→ TASK TO CARRY OUT: Please output exactly the lines of the material from the first through the line containing "SrLaCuO4; I4mm; (100)", and nothing more.

→ DATASET ENTRIES:
=== Section Start ===
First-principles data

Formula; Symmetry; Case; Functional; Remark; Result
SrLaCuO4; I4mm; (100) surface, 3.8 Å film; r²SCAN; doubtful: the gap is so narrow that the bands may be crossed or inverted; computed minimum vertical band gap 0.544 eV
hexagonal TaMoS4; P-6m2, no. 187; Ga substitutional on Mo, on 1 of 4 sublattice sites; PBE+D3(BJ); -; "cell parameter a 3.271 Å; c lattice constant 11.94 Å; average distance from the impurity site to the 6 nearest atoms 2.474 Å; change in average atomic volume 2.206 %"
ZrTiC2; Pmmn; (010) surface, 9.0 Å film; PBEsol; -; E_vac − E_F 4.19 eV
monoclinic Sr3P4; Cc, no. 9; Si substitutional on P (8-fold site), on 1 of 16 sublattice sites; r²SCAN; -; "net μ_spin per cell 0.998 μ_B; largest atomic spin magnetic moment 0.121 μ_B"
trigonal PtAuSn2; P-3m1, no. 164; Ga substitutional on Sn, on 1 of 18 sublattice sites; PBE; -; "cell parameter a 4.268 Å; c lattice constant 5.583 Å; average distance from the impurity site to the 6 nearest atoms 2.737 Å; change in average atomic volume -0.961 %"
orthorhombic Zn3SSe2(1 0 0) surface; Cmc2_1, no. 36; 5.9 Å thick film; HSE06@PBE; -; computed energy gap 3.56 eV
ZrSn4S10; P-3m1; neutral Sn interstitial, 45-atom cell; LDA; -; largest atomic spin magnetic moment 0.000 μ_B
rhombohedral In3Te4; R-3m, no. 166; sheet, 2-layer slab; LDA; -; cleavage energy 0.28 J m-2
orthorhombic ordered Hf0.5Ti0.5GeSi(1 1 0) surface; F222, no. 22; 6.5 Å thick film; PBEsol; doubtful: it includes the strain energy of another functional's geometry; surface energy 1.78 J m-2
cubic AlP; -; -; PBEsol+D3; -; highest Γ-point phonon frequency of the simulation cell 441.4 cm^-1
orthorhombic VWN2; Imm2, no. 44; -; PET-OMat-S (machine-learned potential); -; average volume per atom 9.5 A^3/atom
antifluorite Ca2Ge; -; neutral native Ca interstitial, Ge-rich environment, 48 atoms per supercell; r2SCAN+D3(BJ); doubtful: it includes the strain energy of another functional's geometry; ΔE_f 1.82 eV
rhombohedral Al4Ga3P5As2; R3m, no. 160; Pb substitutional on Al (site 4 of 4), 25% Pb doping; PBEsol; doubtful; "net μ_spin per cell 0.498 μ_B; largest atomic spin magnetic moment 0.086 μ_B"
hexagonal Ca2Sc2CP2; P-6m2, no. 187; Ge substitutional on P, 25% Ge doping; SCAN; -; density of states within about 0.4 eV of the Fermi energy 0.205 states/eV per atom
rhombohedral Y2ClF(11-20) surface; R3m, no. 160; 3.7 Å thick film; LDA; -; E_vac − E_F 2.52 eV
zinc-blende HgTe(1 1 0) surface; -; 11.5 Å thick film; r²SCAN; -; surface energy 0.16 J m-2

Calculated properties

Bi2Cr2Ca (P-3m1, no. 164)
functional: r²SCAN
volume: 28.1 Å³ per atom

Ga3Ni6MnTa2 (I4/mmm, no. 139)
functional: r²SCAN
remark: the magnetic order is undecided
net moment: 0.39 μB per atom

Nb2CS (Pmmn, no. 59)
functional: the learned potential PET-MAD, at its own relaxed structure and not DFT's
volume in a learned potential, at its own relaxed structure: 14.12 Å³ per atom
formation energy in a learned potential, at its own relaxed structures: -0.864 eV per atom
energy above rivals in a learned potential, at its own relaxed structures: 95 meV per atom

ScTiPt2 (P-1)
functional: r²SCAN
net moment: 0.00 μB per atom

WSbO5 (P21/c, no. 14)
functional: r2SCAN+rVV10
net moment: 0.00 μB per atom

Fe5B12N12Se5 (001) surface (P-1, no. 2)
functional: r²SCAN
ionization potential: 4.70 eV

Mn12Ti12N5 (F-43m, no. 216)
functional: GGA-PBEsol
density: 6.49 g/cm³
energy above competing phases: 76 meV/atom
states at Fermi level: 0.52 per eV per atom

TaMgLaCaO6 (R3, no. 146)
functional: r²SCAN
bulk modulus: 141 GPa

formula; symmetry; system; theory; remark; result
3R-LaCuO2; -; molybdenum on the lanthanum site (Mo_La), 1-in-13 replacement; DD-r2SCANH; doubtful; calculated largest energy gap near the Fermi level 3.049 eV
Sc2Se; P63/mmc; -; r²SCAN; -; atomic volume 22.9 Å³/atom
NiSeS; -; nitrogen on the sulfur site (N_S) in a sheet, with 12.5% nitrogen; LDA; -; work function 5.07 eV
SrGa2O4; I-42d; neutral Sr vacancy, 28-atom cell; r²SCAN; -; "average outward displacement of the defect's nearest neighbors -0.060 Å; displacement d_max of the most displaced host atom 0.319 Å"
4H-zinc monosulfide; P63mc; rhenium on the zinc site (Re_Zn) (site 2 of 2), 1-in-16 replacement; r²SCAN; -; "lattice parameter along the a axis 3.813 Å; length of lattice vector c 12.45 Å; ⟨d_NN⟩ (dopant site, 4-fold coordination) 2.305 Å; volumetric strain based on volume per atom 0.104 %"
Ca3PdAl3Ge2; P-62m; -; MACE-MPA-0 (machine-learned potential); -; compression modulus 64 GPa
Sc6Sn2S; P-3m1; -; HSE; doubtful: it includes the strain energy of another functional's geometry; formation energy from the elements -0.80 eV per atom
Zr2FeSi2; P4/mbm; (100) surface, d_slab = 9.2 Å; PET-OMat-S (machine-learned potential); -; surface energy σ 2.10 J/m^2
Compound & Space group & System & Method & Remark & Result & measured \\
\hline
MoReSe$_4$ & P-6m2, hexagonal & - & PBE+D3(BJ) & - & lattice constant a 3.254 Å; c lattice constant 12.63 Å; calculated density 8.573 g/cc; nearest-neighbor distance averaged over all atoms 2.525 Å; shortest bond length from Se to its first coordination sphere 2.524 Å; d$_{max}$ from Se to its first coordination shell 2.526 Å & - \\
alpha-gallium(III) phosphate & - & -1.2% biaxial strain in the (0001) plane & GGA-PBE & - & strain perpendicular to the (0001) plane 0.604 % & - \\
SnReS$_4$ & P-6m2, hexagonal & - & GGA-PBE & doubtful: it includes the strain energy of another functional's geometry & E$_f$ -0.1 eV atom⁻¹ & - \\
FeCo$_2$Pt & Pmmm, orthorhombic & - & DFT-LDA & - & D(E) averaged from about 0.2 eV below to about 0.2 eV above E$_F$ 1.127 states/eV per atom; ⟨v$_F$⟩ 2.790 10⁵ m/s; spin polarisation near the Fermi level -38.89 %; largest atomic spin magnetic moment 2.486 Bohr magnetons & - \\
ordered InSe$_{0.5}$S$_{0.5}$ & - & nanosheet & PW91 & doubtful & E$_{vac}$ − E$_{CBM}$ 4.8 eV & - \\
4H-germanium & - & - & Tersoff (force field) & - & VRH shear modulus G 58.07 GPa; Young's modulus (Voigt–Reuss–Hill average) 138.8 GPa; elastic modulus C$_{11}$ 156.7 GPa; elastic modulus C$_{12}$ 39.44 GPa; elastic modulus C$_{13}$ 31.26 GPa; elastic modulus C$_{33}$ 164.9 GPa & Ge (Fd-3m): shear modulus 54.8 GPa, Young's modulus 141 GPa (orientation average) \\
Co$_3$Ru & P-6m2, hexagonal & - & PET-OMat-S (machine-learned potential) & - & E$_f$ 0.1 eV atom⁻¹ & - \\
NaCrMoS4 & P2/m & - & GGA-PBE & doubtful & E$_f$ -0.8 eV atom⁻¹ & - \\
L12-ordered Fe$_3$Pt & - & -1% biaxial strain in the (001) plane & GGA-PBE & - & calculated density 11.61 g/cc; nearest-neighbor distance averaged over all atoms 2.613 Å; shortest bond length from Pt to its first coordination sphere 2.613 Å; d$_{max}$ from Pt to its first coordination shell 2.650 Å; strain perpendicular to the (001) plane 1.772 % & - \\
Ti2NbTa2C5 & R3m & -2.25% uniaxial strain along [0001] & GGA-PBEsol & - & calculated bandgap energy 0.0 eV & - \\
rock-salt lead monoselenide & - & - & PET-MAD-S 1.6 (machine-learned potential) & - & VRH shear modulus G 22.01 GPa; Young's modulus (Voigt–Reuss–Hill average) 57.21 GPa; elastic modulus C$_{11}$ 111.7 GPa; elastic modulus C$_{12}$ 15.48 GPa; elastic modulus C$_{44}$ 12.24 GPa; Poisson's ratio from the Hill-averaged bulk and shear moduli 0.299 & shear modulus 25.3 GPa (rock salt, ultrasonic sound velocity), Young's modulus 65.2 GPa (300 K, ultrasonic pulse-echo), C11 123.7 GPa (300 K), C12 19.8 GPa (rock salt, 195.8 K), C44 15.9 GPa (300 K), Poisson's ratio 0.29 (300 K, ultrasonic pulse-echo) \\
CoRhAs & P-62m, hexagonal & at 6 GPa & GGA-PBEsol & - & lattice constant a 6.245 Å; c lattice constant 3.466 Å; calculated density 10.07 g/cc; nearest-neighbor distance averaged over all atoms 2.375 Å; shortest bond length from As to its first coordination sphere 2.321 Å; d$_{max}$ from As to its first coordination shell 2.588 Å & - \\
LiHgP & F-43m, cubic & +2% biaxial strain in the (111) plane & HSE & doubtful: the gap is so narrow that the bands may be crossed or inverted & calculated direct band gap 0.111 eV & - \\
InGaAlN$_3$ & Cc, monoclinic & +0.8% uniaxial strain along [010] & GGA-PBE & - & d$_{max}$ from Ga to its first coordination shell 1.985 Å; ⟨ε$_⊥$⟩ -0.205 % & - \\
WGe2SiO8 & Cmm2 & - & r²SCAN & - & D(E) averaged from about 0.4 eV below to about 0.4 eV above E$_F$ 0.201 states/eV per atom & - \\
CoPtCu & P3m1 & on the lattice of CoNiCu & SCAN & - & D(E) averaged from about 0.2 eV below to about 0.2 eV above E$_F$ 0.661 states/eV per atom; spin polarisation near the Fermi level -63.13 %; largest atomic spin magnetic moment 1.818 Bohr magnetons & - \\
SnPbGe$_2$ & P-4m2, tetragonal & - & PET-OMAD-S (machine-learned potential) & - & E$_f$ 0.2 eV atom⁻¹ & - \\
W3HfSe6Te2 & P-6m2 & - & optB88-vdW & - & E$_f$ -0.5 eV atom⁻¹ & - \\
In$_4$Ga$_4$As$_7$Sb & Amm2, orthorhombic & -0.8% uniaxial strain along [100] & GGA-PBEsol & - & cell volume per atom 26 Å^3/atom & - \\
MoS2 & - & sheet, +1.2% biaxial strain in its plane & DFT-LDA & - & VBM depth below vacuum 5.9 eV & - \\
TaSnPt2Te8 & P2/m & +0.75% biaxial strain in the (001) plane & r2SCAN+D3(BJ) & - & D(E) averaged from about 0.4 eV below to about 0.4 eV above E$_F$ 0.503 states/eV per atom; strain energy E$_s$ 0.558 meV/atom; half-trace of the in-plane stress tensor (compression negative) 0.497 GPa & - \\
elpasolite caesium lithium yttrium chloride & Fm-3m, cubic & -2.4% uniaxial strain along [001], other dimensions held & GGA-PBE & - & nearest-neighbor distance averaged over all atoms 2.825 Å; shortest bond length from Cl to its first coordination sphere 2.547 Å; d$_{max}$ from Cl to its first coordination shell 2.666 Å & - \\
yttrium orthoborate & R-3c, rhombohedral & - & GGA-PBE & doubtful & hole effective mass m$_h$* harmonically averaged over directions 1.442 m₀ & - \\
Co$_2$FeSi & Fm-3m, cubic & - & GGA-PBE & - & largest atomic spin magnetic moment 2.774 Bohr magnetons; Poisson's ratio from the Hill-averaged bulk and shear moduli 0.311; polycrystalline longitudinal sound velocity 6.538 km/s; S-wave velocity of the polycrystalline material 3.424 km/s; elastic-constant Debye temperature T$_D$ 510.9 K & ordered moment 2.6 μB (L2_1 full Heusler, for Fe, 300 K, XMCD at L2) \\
=== Section End ===
→ THE COMPLETED TASK:
First-principles data

Formula; Symmetry; Case; Functional; Remark; Result
SrLaCuO4; I4mm; (100) surface, 3.8 Å film; r²SCAN; doubtful: the gap is so narrow that the bands may be crossed or inverted; computed minimum vertical band gap 0.544 eV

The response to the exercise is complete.